Please copy every line with the string "harmonic" from the entries below.

========

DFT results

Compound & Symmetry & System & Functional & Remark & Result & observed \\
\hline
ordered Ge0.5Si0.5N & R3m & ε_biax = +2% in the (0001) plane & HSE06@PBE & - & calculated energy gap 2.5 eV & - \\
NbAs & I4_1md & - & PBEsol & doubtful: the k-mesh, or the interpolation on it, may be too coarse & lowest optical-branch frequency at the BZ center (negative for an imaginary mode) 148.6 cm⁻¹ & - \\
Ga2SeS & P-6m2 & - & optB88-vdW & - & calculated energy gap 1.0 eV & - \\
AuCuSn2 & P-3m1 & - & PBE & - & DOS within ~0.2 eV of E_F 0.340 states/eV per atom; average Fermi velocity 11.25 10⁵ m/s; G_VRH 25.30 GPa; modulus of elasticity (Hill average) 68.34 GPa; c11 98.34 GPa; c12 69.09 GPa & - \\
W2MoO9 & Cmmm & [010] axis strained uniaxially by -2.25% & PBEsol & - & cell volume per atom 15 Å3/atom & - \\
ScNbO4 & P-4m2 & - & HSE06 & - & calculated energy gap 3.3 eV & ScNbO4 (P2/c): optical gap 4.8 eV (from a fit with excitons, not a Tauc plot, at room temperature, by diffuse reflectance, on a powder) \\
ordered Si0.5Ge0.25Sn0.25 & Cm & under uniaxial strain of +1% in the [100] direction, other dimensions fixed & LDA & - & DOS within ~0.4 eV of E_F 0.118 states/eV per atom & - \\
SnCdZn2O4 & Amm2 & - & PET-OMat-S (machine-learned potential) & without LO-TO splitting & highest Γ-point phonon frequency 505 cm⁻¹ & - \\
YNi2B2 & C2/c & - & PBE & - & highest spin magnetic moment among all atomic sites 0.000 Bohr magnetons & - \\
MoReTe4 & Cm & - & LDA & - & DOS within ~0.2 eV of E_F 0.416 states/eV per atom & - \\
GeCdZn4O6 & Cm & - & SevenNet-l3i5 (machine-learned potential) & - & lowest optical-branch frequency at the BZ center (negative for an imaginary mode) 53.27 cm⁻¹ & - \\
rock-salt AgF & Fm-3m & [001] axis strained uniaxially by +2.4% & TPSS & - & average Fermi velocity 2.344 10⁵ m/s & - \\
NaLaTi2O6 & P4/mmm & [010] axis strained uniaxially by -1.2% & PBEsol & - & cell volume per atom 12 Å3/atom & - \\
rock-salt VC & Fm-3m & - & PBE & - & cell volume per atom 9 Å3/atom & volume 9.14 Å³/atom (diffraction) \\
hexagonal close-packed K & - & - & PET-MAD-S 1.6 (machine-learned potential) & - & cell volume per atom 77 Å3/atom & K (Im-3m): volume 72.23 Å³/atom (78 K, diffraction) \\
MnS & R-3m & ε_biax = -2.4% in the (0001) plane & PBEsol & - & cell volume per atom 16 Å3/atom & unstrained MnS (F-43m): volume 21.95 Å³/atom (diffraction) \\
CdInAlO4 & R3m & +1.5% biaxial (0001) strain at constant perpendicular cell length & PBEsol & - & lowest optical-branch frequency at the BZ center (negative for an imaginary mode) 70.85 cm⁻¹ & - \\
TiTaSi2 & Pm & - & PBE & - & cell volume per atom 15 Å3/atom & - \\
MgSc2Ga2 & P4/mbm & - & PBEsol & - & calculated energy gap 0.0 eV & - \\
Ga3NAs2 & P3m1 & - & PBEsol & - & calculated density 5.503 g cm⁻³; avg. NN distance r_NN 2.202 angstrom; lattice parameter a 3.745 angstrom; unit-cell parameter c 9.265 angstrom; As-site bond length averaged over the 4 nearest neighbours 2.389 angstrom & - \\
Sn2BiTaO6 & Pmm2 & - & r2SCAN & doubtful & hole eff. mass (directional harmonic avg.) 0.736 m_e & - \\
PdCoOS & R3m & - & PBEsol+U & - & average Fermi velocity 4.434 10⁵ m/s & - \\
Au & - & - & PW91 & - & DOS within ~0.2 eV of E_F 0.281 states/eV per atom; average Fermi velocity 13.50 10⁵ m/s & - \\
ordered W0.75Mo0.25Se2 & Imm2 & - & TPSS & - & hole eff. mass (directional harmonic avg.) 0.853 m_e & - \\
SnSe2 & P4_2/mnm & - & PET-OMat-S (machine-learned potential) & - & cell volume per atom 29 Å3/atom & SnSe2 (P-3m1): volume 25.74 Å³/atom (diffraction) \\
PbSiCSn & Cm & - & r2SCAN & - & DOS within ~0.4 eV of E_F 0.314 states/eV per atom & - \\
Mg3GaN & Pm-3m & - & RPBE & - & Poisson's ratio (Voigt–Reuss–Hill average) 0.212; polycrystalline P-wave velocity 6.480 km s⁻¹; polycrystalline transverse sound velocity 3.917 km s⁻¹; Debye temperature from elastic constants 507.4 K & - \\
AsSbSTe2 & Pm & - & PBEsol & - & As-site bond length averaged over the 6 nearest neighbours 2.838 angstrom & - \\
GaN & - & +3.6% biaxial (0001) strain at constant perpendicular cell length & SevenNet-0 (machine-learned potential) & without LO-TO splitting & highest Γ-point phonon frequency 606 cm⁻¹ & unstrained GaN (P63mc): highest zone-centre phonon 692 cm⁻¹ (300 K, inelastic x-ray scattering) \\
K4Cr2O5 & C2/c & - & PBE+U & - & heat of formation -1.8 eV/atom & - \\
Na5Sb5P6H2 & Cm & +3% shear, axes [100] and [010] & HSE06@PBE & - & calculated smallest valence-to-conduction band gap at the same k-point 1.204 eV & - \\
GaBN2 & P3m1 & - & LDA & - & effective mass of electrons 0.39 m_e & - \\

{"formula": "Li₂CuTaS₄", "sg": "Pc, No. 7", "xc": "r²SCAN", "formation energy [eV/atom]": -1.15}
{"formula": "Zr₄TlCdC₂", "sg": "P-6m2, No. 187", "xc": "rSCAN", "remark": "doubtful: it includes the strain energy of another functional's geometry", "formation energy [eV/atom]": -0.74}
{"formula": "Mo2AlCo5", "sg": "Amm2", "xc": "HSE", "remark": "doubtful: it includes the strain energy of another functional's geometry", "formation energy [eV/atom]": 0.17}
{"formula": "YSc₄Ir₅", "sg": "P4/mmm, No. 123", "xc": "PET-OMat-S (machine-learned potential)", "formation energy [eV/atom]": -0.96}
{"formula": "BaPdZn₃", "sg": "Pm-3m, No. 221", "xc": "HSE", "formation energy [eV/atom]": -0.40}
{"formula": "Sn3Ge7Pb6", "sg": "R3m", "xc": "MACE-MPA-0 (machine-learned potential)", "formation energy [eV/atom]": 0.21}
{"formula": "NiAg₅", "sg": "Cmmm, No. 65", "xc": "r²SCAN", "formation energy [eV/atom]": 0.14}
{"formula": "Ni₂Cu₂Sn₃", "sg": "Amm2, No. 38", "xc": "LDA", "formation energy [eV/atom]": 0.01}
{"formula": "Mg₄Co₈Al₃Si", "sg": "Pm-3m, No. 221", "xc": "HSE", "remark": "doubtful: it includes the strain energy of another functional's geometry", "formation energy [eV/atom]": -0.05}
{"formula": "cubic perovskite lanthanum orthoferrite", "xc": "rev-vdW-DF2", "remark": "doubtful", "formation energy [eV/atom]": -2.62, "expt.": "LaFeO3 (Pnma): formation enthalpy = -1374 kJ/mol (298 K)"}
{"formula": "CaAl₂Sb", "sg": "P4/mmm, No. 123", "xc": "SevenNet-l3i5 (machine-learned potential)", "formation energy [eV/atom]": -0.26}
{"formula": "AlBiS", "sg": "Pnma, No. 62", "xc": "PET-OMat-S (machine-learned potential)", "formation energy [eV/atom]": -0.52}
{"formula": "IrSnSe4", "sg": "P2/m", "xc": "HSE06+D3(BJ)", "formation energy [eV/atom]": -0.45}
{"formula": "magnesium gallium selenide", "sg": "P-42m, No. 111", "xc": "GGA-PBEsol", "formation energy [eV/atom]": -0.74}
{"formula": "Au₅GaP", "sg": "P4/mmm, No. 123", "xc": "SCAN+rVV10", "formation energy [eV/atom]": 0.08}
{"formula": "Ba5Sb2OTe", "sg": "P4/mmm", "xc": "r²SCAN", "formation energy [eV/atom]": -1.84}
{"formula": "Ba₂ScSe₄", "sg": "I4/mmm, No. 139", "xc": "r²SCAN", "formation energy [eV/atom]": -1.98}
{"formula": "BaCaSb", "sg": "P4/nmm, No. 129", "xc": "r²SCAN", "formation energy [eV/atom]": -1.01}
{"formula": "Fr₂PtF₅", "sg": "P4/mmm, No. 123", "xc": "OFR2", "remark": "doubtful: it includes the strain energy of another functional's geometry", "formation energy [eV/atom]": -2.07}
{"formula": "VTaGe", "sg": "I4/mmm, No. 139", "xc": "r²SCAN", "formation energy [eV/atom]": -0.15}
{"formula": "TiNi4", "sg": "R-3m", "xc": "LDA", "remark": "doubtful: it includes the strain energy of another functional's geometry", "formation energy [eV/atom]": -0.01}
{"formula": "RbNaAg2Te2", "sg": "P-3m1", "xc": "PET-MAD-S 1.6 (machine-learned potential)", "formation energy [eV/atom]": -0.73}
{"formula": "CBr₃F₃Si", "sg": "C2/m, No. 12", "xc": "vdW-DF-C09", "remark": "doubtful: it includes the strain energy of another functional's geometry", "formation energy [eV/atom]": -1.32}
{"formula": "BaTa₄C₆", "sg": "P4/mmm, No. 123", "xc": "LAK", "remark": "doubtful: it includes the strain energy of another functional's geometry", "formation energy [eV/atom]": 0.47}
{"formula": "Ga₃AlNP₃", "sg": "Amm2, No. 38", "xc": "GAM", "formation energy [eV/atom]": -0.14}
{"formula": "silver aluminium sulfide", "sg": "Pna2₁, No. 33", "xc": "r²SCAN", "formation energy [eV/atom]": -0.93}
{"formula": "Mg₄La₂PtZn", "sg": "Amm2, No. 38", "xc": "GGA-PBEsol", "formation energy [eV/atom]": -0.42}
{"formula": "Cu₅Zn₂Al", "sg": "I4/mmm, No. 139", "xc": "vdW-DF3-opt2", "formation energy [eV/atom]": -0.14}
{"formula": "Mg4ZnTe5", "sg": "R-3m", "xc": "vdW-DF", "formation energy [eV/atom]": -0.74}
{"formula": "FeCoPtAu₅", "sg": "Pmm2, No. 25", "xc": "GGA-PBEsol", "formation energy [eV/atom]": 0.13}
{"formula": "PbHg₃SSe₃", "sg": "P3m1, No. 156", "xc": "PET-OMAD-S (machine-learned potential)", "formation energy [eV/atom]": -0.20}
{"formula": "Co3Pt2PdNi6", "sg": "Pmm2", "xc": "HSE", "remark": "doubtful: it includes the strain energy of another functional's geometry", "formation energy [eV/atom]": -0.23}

========

* _RESPONSE_
Sn2BiTaO6 & Pmm2 & - & r2SCAN & doubtful & hole eff. mass (directional harmonic avg.) 0.736 m_e & - \\
ordered W0.75Mo0.25Se2 & Imm2 & - & TPSS & - & hole eff. mass (directional harmonic avg.) 0.853 m_e & - \\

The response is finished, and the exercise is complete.